After dinner, guests file into the adjacent Hina Cave where a variety of traditional Tongan dances, interspersed with the proprietor’s own version of stand-up comedy, entertain you late into the night. If a buffet is your thing but cave-dancing not so much, swing by on Sunday afternoons when the buffet brunch is served at around 2.
And that’s a wrap for Tongatapu!
Of course, if you’re keen to visit Eua, or the major island groups of Ha’apai, Vava’u or even the outer isles of the Niua’s, your list of options begin anew. Flights and ferry service are available for any of these destinations (flight only to Niua’s, I believe), but remember transportation (and all businesses except select tourism lodging and dining facilities) are out of operation on Sundays.
3 thoughts on “Things to do in Nuku’alofa, Tongatapu, Part 2 of 2”
This is the best blog I’ve seen on Tongatapu so far. Really informative and I really, really love your orientation towards traveling because I see a lot of myself in it. I had never originally planned on renting a kayak or a bike but now they both seem to be must-do’s.

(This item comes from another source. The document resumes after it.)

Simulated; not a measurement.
{"formula": "La2CuSn", "space_group": "P2_1/m", "property": "relaxed structure and formation energy", "method": {"name": "r²SCAN", "program": "dft", "known_error": "On alloys and other crystals with few anions or none in our tests, it missed measured formation enthalpies by 0.05 eV per atom and volumes by 1.5% on average. Its competing phases and elements may have used any of our builds. Put on one zero, their energies agreed within 0.13 meV per atom in nine of ten, but about one magnetic run in fifty ended in another state."}, "notes": ["The values with spin–orbit coupling rest on a further run, with no atom moved and the spins started along c. All the others leave it out.", "The hull is built from a list of measured and predicted phases of these elements, in the same method. Most of those were relaxed by a learned potential and then loosely by DFT, which in a few left the potential's cell as it was.", "In our tests the cohesive energies of 22 transition metals missed by 0.4 eV per atom on average, and a compound carries its elements' errors in proportion.", "The states at the Fermi level are averaged over about 0.1 eV.", "A label such as La1 counts that element's sites, in the structure's order.", "The formation energy is relative to double hcp La, fcc Cu and grey Sn.", "r²SCAN puts grey tin, the reference for Sn, about 0.1 eV per atom too far below white tin, the metal (against the real difference in Mehl et al., arXiv:2010.07168). So a metal's formation energy can be about 0.1 eV too high for each Sn atom, as our fit to measured intermetallics also finds, with a wide scatter. That changes its energy above the hull only where elemental Sn is a competing phase.", "r²SCAN can give a metal moments that are too large, or that the real one lacks, and can choose the wrong order."], "caution": "Some of these results are doubtful; see the notes after them.", "values": {"formation_energy_eV_per_atom": -0.535, "energy_above_hull_meV_per_atom": 86, "cohesive_energy_eV_per_atom": 4.29, "band_gap_eV": 0.0, "states_at_fermi_level_per_eV_per_atom": 0.58, "unenhanced_sommerfeld_coefficient_mJ_per_K2_per_mol_of_atoms": 1.37, "density_g_per_cm3": 6.54, "volume_Å3_per_atom": 29.18, "magnetic_order": "ferromagnetic", "kind_of_order_is_decided_in_this_method": false, "net_moment_μB_per_formula_unit": 0.95, "formation_energy_with_spin_orbit_eV_per_atom": -0.539, "band_gap_with_spin_orbit_eV": 0.0, "states_at_fermi_level_with_spin_orbit_per_eV_per_atom": 0.59, "dimensions_of_bonding": 3, "is_polar": false, "nearest_neighbours_Å": {"Cu–Sn": 2.78, "La–Cu": 3.14}, "neighbours": {"La1": "3 Cu (2 at 3.14 and 1 at 3.41 Å), 4 Sn (2 at 3.32, 1 at 3.35 and 1 at 3.39 Å) and 3 La (1 at 3.91 and 2 at 3.99 Å)", "La2": "4 Cu (2 at 3.15, 1 at 3.40 and 1 at 3.65 Å), 3 Sn (2 at 3.34 and 1 at 3.35 Å) and 5 La (2 at 3.88, 1 at 3.91 and 2 at 3.99 Å)", "Cu": "2 Sn at 2.78 Å (106° apart) and 7 La at 3.14 to 3.65 Å", "Sn": "2 Cu at 2.78 Å (106° apart) and 7 La at 3.32 to 3.39 Å"}, "lowest_mixture_of_other_formulas": [{"formula": "LaCu2", "space_group": "P6/mmm", "share_of_atoms": 0.375, "formation_energy_eV_per_atom": -0.195, "structure_is_from": "the Materials Project"}, {"formula": "La5Sn3", "space_group": "P6_3/mcm", "share_of_atoms": 0.333, "formation_energy_eV_per_atom": -0.832, "structure_is_from": "the Materials Project"}, {"formula": "La4Sn3", "space_group": "I-43d", "share_of_atoms": 0.292, "formation_energy_eV_per_atom": -0.931, "structure_is_by_analogy": true}], "energy_above_that_mixture_meV_per_atom": 86}, "structure": {"cell": {"a": 6.502, "b": 4.452, "c": 8.574, "beta": 109.82}, "sites": [["La", "2e", 0.2077, 0.25, 0.4028], ["La", "2e", 0.2128, 0.25, 0.9483], ["Cu", "2e", 0.6165, 0.25, 0.7788], ["Sn", "2e", 0.6554, 0.25, 0.2926]], "relaxed_in": "r²SCAN", "before_relaxation": {"source": "a calculated one from the Alexandria database", "space_group": "P2_1/m", "cell": {"a": 6.468, "b": 4.469, "c": 8.579, "beta": 110.34}, "sites": [["La", "2e", 0.2189, 0.25, 0.401], ["La", "2e", 0.2201, 0.25, 0.9527], ["Cu", "2e", 0.6029, 0.25, 0.7778], ["Sn", "2e", 0.6739, 0.25, 0.2964]]}}, "notes_on_the_results": {"notes": ["DFT reaches this structure both by itself and after a learned potential has taken the relaxation's first steps. No distortion of lower symmetry was looked for, except any that an order of spins or orbitals brings, so the crystal may be unstable against one.", "Another structure of this formula, one built by analogy with a form of Pm₂CuSn, in space group Fm-3m, lies 65 meV per atom above the crystal.", "The magnetic order is undecided, since the lowest states are too close to rank with confidence."]}, "run_times": {"relaxation_and_ground_state": ["The learned potential PET-MAD, first guess at the structure, which DFT may not use (8 atoms): 14 s on 4 vCPUs (AMD EPYC).", "r²SCAN single point, 3 runs (8 atoms): from 13 s (200 k-points, light settings) to 28 s (36 k-points, spin-polarised) on 4 vCPUs, summing to 60 s.", "r²SCAN single point, 17 runs (spin-polarised): from 9 s (8 atoms, 240 k-points, light settings) to 1.7 min (16 atoms, 100 k-points, light settings) on 16 vCPUs, summing to 9.8 min.", "r²SCAN relaxation, 3 runs (spin-polarised): from 19 s (8 atoms, 72 k-points, 5 steps) to 3.1 min (16 atoms, 192 k-points, 6 steps) on 16 vCPUs, summing to 3.9 min.", "r²SCAN single point with band energies (8 atoms, 384 k-points, bands at 272 k-points, spin-polarised): 35 s on 16 vCPUs (AMD EPYC).", "r²SCAN single point with density of states (8 atoms, 96 k-points, 768-point k-mesh for the density of states, spin-polarised): 43 s on 16 vCPUs (Intel Xeon).", "r²SCAN+SOC single point with density of states (8 atoms, 96 k-points, 768-point k-mesh for the density of states): 2.5 min on 16 vCPUs (Intel Xeon).", "Together these used 4.8 vCPU-hours."]}}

Are the roads in good enough condition that a scooter is worthwhile? I’m sure it’s a bit faster paced in a lot of ways but I’ve heard that some of the roads are in a pretty bad state.
Any recommendation for accommodation on a student budget?
Will be passing along the blog to all friends and family that stay in Tonga!
Thank you for visiting and thanks, too, for your kind words! I can not help but to say that some of our favorite memories of Tonga involve times when we were either cycling or kayaking, so … yes! Both of these activities are definitely must-do’s in my book. :)
When we left Tonga, there were only a few scooters being used on the island and I recall my husband and I remarking on how much fun that looked. Pros: traffic is pretty chill (if disorganized) and the weather is great, except when those downpours recreate Noah’s Flood. Cons: Many of the roads off the main avenues can be pretty riddled with pot-holes as you guessed, and the dogs can be aggressive, as the post addressed. Despite these things, I think if you go slow and cautiously on the side roads (and wear a helmet!) it would be doable. Like bicycling, I’d come prepared for potentially aggressive dogs. In our opinion, exploring the island by cycle (be it push-bike or motorized) is still well worth it, despite these obstacles.
Accommodation: We were there for two years and had a home, so we never stayed in a hotel in Tongatapu. I do know that Tonga tends to be disproportionately expensive when it comes to accommodation. I recall Toni’s Guesthouse as being a popular choice for backpackers in Tongatapu and I think there was another one called Lose’s, but as I never visited either place, I can not comment on them otherwise. Do you know when you will be arriving and what areas/islands you hope to visit? If so, I can contact a friend there and see if they could recommend a place….
In any case, I am excited for you and I hope you keep me posted on your journey!